This is the American consulting firm Advitos forecast on Europe Hotels Outlook how Business Travel will develop in Europe 2016.
“However, worries about the euro zone (especially the Greek crisis) and China’s economy will prevent major increases. On average, expect to pay 1% to 3% more in local currency.
The fastest rate growth will be in Turkey (up 4% to 6%), a rapidly emerging business market, with Ireland and Luxembourg not far behind (both at 3% to 5%). Rates will continue to accelerate in Geneva and Zurich but will drop further in Russia.
One-off events to watch out for in 2016 include the Euro 2016 football championship in France in June/July and Slovakia hosting the E.U. presidency from July-December.
Hotels in Moscow and St. Petersburg have charged some of the world’s highest rates in recent years, but Russia’s economic crisis has changed the situation. Demand has fallen, as have rates.
Hotels are likely to start 2016 in a bullish mood on pricing. A lot depends on how severely the Greek crisis hits the rest of Europe (ironically, Greece has been selling very well as a meetings destination), but for now business confidence remains strong, so demand and rates are likely to rise.
At present, lead times show no signs of lengthening in 2016. But if the market stays strong for another year, the pressure to change booking behavior could become overwhelming.
While supply has grown in key meetings cities like London, Paris, Barcelona and Istanbul, demand is so great that buyers immediately fill available space in these destinations.
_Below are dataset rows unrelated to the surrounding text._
Q: What does DFT (r2SCAN) give for the thallium chromium selenide TlCrSe2 in P-3m1 (remark: the magnetic order is undecided)?
A: The maximum on-site magnetic moment is 2.98 μB, the magnetic polarization J is 0.00 T and the energy by which FM order is favored over the best competing order is -2 meV per magnetic atom.

Task: estimate the r2SCAN+U result for the lithium copper cobalt oxide Li5Cu3Co2O10 in C2/m.
Answer: maximum on-site magnetic moment 1.00 μB, magnetic polarization J 0.00 T and energy by which FM order is favored over the best competing order -20 meV per magnetic atom

Task: estimate the DFT (r2SCAN) result for the Zr-Tc-Co compound Zr2Tc3Co in R-3m (remark: the magnetic order is undecided).
Answer: maximum on-site magnetic moment 1.56 μB, magnetic polarization J 0.21 T, Fermi-level spin polarization magnitude 18 % and energy by which FM order is favored over the best competing order 9 meV per magnetic atom

Task: estimate the DFT (r2SCAN) result for the Ti-Nb compound Ti3Nb in Cmcm.
Answer: maximum on-site magnetic moment 0.87 μB, magnetic polarization J 0.00 T and Fermi-level spin polarization magnitude 0.0 %

Q: What does DFT (r2SCAN) give for Ti3CO in P3m1?
A: The maximum on-site magnetic moment is 0.54 μB, the magnetic polarization J is 0.00 T, the Fermi-level spin polarization magnitude is 0.0 % and the energy by which FM order is favored over the best competing order is -11.7 meV per magnetic atom.

Q: What does DFT (r2SCAN) give for the lithium chromium sulfide LiCrS2 in P-3m1?
A: The maximum on-site magnetic moment is 2.69 μB and the magnetic polarization J is 0.00 T.
In the lab, it shows an ordered moment of 2.26 μB (for Cr, powder neutron diffraction).

Task: estimate the DFT (r2SCAN) result for the lithium copper tantalum oxide Li3Cu2TaO6 in C2/c.
Answer: maximum on-site magnetic moment 0.57 μB, magnetic polarization J 0.00 T and energy by which FM order is favored over the best competing order -107 meV per magnetic atom

Task: estimate the DFT (r2SCAN) result for the sodium gallium titanium oxide NaGaTi2O2 in P-6m2 (remark: the magnetic order is undecided).
Answer: maximum on-site magnetic moment 0.42 μB, magnetic polarization J 0.22 T, Fermi-level spin polarization magnitude 39 % and energy by which FM order is favored over the best competing order 1 meV per magnetic atom

Q: What does r2SCAN+U give for the zinc nickel oxide ZnNiO2 in Fd-3m?
A: The maximum on-site magnetic moment is 1.69 μB, the magnetic polarization J is 0.00 T and the energy by which FM order is favored over the best competing order is -5 meV per magnetic atom.

Task: estimate the DFT (r2SCAN) result for the La-Ni-Cu compound LaNi4Cu in P-6m2.
Answer: maximum on-site magnetic moment 0.34 μB, magnetic polarization J 0.14 T, Fermi-level spin polarization magnitude 55 % and energy by which FM order is favored over the best competing order 14 meV per magnetic atom

Q: What does r2SCAN+rVV10 give for the sodium manganese antimonide NaMnSb in P4/nmm?
A: The maximum on-site magnetic moment is 4.14 μB, the magnetic polarization J is 0.00 T and the energy by which FM order is favored over the best competing order is -338 meV per magnetic atom.
In experiments on NaMnSb (P4/nmm), the ordered moment is 4.08 μB (for Mn, at 24 K, by neutron diffraction).

Task: estimate the DFT (r2SCAN) result for Eu3ErGa2 in Pmc21 (remark: 4f moments left out; the magnetic order is undecided).
Answer: maximum on-site magnetic moment 6.93 μB, magnetic polarization J 0.47 T, Fermi-level spin polarization magnitude 20 % and energy by which FM order is favored over the best competing order -11 meV per magnetic atom

Q: What does DFT (r2SCAN) give for the protactinium antimonide PaSb in R-3m?
A: The maximum on-site magnetic moment is 1.15 μB, the magnetic polarization J is 0.00 T, the Fermi-level spin polarization magnitude is 0.0 % and the energy by which FM order is favored over the best competing order is -127 meV per magnetic atom.

Q: What does DFT (r2SCAN) give for RuB8O6 in P-3?
A: The maximum on-site magnetic moment is 1.47 μB, the magnetic polarization J is 0.00 T, the Fermi-level spin polarization magnitude is 0.0 % and the energy by which FM order is favored over the best competing order is -28 meV per magnetic atom.

Task: estimate the DFT (r2SCAN) result for the neptunium sulfide NpS2 in Fm-3m.
Answer: maximum on-site magnetic moment 2.96 μB, magnetic polarization J 0.51 T and energy by which FM order is favored over the best competing order 10 meV per magnetic atom

Q: What does DFT (r2SCAN) give for the technetium cobalt germanide Tc6CoGe in Pmm2?
A: The maximum on-site magnetic moment is 1.18 μB, the magnetic polarization J is 0.00 T, the Fermi-level spin polarization magnitude is 0.0 % and the energy by which FM order is favored over the best competing order is -27 meV per magnetic atom.

Task: estimate the DFT (r2SCAN) result for the iridium sulfide Ir3S8 in R-3.
Answer: maximum on-site magnetic moment 0.22 μB, magnetic polarization J 0.00 T and energy by which FM order is favored over the best competing order -17 meV per magnetic atom

Task: estimate the r2SCAN+rVV10 result for CoSb2O3Br2 in P-1.
Answer: maximum on-site magnetic moment 2.48 μB, magnetic polarization J 0.00 T and energy by which FM order is favored over the best competing order -8 meV per magnetic atom

Task: estimate the rev-vdW-DF2 result for AsBrCl4 in F-43m (remark: the magnetic order is undecided).
Answer: maximum on-site magnetic moment 0.57 μB, magnetic polarization J 0.03 T, Fermi-level spin polarization magnitude 84 % and energy by which FM order is favored over the best competing order 4.5 meV per magnetic atom

Task: estimate the DFT (r2SCAN) result for the V-Ru compound V2Ru in P-3m1.
Answer: maximum on-site magnetic moment 0.58 μB, magnetic polarization J 0.00 T, Fermi-level spin polarization magnitude 0.0 % and energy by which FM order is favored over the best competing order -3 meV per magnetic atom

Task: estimate the r2SCAN+U result for MgCrMoO4 in P-4m2 (remark: the magnetic order is undecided).
Answer: maximum on-site magnetic moment 2.44 μB, magnetic polarization J 0.00 T and energy by which FM order is favored over the best competing order -142 meV per magnetic atom

Q: What does DFT (r2SCAN) give for Ni2Si5P7 in C2?
A: The maximum on-site magnetic moment is 0.29 μB, the magnetic polarization J is 0.00 T and the energy by which FM order is favored over the best competing order is -10 meV per magnetic atom.

Q: What does r2SCAN+U give for Li3MoF6 in R32?
A: The maximum on-site magnetic moment is 1.61 μB, the magnetic polarization J is 0.00 T and the energy by which FM order is favored over the best competing order is -92 meV per magnetic atom.

Task: estimate the r2SCAN+rVV10 result for TaTe2 in R3m.
Answer: maximum on-site magnetic moment 0.46 μB, magnetic polarization J 0.00 T and energy by which FM order is favored over the best competing order -13.4 meV per magnetic atom

Task: estimate the DFT (r2SCAN) result for the Yb-Tl compound Yb2Tl in P6_3/mmc (remark: the magnetic order is undecided).
Answer: maximum on-site magnetic moment 0.12 μB, magnetic polarization J 0.04 T, Fermi-level spin polarization magnitude 18 % and energy by which FM order is favored over the best competing order 0.2 meV per magnetic atom

Task: estimate the DFT (r2SCAN) result for mackinawite (FeS) in P4/nmm.
Answer: maximum on-site magnetic moment 2.95 μB, magnetic polarization J 0.00 T and energy by which FM order is favored over the best competing order -359 meV per magnetic atom
In experiments on FeS (hexagonal), the ordered moment is 4 μB (for Fe, neutron diffraction).

Task: estimate the DFT (r2SCAN) result for La4Bi3 in I-43d.
Answer: maximum on-site magnetic moment 0.30 μB, magnetic polarization J 0.13 T, Fermi-level spin polarization magnitude 8 % and energy by which FM order is favored over the best competing order 15 meV per magnetic atom

Q: What does DFT (r2SCAN) give for Li6Cu5CoO12 in C2/m (remark: the magnetic order is undecided)?
A: The maximum on-site magnetic moment is 0.37 μB, the magnetic polarization J is 0.05 T, the Fermi-level spin polarization magnitude is 16 % and the energy by which FM order is favored over the best competing order is -18 meV per magnetic atom.

Q: What does r2SCAN+D3 give for TaAs2S2 in R3m?
A: The maximum on-site magnetic moment is 0.26 μB, the magnetic polarization J is 0.06 T, the Fermi-level spin polarization magnitude is 36 % and the energy by which FM order is favored over the best competing order is 0.0 meV per magnetic atom.

Task: estimate the DFT (r2SCAN) result for the Ba-Y-Mg compound Ba2Y5Mg6 in P4/mmm (remark: the magnetic order is undecided).
Answer: maximum on-site magnetic moment 0.14 μB, magnetic polarization J 0.02 T, Fermi-level spin polarization magnitude 3 % and energy by which FM order is favored over the best competing order 3 meV per magnetic atom

Task: estimate the r2SCAN+U result for the lithium molybdenum oxide Li2MoO3 in C2/m.
Answer: maximum on-site magnetic moment 1.01 μB, magnetic polarization J 0.00 T and energy by which FM order is favored over the best competing order -100 meV per magnetic atom

Q: What does r2SCAN+rVV10 give for KVOBr2 in P4/mmm (remark: the magnetic order is undecided)?
A: The maximum on-site magnetic moment is 1.50 μB, the magnetic polarization J is 0.22 T, the Fermi-level spin polarization magnitude is 100 % and the energy by which FM order is favored over the best competing order is 0.0 meV per magnetic atom.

Buyers face the same availability challenge as in North America, plus rates are rising faster than inflation, especially at peak periods. In spite of these problems, buyers have yet to respond by lengthening their lead times.
Hotels are also less willing to negotiate on price or terms and conditions. However, if they have to concede on one or the other to their best clients, it’s usually on terms and conditions, such as late cancellation.
Trends and 2016 forecast
- Confirm that hotels give your travelers the same benefits (such as free Wi-Fi), even if they don’t book directly through the hotel’s website.
- Be clear on the ownership of properties you want in your hotel program. Directly owned properties are more open to negotiating corporate discounts. Watch out for owners with multiple properties affiliated to different chains in the same city, as this can complicate negotiations.
- Book meetings earlier—at least a year ahead for large events.
- Investigate technology options to enhance your meetings.